1) If in a simple harmonic motion \(u,v,w\) be the velocities at adistance \(a,b,c\) from a fixed point on the straight line(which is not the centre of force), show that the period \(T\) is given by the equation \(\dfrac{4\pi^2}{T^2}(b-c)(c-a)(a-b)= \begin{vmatrix} u^2&v^2&w^2\\ a&b&c\\ 1&1&1 \end{vmatrix}\)

[10M]

2) A particle moves with a central acceleration \(\mu(r^3-c^4r)\), being projected fro an apse at distance \(c\) with a velocity \(\sqrt{\dfrac{2\mu}{3}}c^3\).Determine its path.

[10M]

1998

1) Two particles of masses \(m_1\) and \(m_2\) moving in coplanar parabolas round the sun collide at right angles and coalesce when their commom distance from the sun is \(R\).
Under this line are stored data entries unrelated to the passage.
Re2Al; I4/mmm; jump of one host Re atom into a neighboring Re vacancy, 2.98 Å jump with fractional vector -1, 0, 0; r2SCAN + a wind-force scattering model; "this method missed its lab check; its sign is often wrong in transition metals"; electron-wind coefficient K, the wind's effective charge times the resistivity (negative if pushed along the electron flow) (current along the jump) -147 μΩ cm
Al2 Pt1; Fm-3m, cubic; jump of one matrix aluminum atom into an adjacent vacant aluminum site, migration path of 2.95 Å, initial-to-final site vector (0, 0, 0.5) in crystal coordinates; r2SCAN + a wind-force scattering model; "this method missed its lab check; its sign is often wrong in transition metals"; electron-wind coefficient K, the wind's effective charge times the resistivity (negative if pushed along the electron flow) (current along the jump) -42 μΩ cm
Al3 Ir1; P6₃/mmc, hexagonal; jump of one matrix aluminum atom into an adjacent vacant aluminum site, Al(4f) → equivalent Al(4f), d = 2.64 Å, jump vector (0, 0, 0.34) in units of a, b, c; LAK + a wind-force scattering model; "the same calculation in r2SCAN missed its lab check; the lattice has imaginary phonons in one or more functionals; the scattering model may not suit this case; its sign is often wrong in transition metals"; electron-wind coefficient K, the wind's effective charge times the resistivity (negative if pushed along the electron flow) (current along the jump) -313 μΩ cm
Ru; P6₃/mmc, hexagonal; hop of a single Zn impurity into an adjacent Ru vacancy, migration path of 2.7 Å, initial-to-final site vector (1, 1, 0) in crystal coordinates; RPBE + a wind-force scattering model; "the same calculation in r2SCAN missed its lab check; its sign is often wrong in transition metals"; electron-wind coefficient K, the wind's effective charge times the resistivity (negative if pushed along the electron flow) (current along the jump) 38 μΩ cm
Al2Ca; Fd-3m; jump of one host Al atom into a neighboring Al vacancy, 2.82 Å jump with fractional vector 0, 0.25, 0.25; LAK + a wind-force scattering model; the same calculation in r2SCAN missed its lab check; electron-wind coefficient K, the wind's effective charge times the resistivity (negative if pushed along the electron flow) (current along the jump) -354 μΩ cm
RuAl; Pm-3m; jump of one host Ru atom into a neighboring Ru vacancy, 2.98 Å jump with fractional vector 1, 0, 0; RPBE + a wind-force scattering model; "the same calculation in r2SCAN missed its lab check; its sign is often wrong in transition metals"; electron-wind coefficient K, the wind's effective charge times the resistivity (negative if pushed along the electron flow) (current along the jump) -140 μΩ cm
Mo; Im-3m; jump of one solute Zn atom into a neighboring Mo vacancy, 2.73 Å jump with fractional vector 0.5, 0.5, 0.5; r2SCAN + a wind-force scattering model; "this method missed its lab check; the calculated sign isn't robust; its sign is often wrong in transition metals"; electron-wind coefficient K, the wind's effective charge times the resistivity (negative if pushed along the electron flow) (current along the jump) 9 μΩ cm
Crystal & Symmetry & System & Theory & Remark & Result \\
\hline
La2WS6 & R-3, rhombohedral & - & rSCAN & doubtful & density of electronic states g(E) within roughly 0.2 eV on either side of the Fermi level 0.093 states/eV per atom \\
B19 WIr & - & +1.12% shear strain between [001] and [010] & LDA (VWN) & - & density of electronic states g(E) within roughly 0.2 eV on either side of the Fermi level 0.626 states/eV per atom; average electron speed at the Fermi level 5.757 10⁵ m/s \\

- 4H-silicon carbide, carbon-site silver, 4H polytype, +3 charge state at the carbon h site: HSE06 (remark: from a small supercell, whose images affect the defect strongly) interatomic separation r(Ag-Si) for the 3 Si atoms closest to Ag 2.31 Å, Ag–Si bond-stretching force constant (3 nearest Si neighbours) 10.2 eV/Å², distance between Ag and its 4th closest Si neighbour 2.31 Å, spring constant along the line from silver to the 4th closest silicon atom 10.2 eV/Å²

Show that the subsequent path of the combined particles is an ellipse of major axis \(\dfrac{(m_1+m_2)^2R}{2m_1m_2}\).

[10M]

1997

1) A shell bursts on contact with the ground and pieces from it fly in all directions with all velocities upto 80 units. Show that a man 100 units away is in danger for a time of \(\dfrac{5}{2} \sqrt{2}\) units if \(g\) is assumed to be of 32 unils.

[10M]

2) A particle moves under a force \(m \mu\left(3 a u^{4}-2\left(a^{2}-b^{2}\right) u^{5}\right\}, a>b\) and is projected from an apse at a distance a+b with velocity \(\sqrt{\dfrac{\mu}{a+b}} .\) Find the orbit.

[10M]

3) A particle is projected along the inner side of a smooth circle of radius a, the velocity at the lowest point being u. Show that if \(2 \mathrm{ag}<\mathrm{u}^{2}<5 \mathrm{ag}\), the particle will leave the circle before arriving at the highest point. What is the nature of the path after the particle leaves the circle?

[10M]

1996

1) One end of a light elastic string of natural length a and modulus \(2\mathrm{mg}\) is attached to a fixed point O and the other to a particle of mass \(\mathrm{m}\). The particle is allowed to fall from the position of rest at 0 . Find the greatest extension of the string and show that the particle will reach 0 again after a time \(\left(\pi+2-\tan ^{-1} 2\right) \sqrt{\dfrac{2 a}{g}}\)

[15M]

2) A stone is thrown at an angle \(\alpha\) with the horizon from a point in an inclined plane whose inclination to the horizon is \(\beta\), the trajectory lying in the vertical plane containing the line of greatest slope. Show that if \(\theta\) be the elevation of that point bf the path which is most distant from the inclined plane, then \(2 \tan \theta=\tan \alpha+\tan \beta\)

[15M]

3) A particle moves under gravity on a vertical circle, sliding down the convex side of smooth circular arc. If its initial velocity is that due to a fall to the starting point from a height h above the centre; show that it will fly off the circle when at a height \(\dfrac{2 h}{3}\) above the centre.

[15M]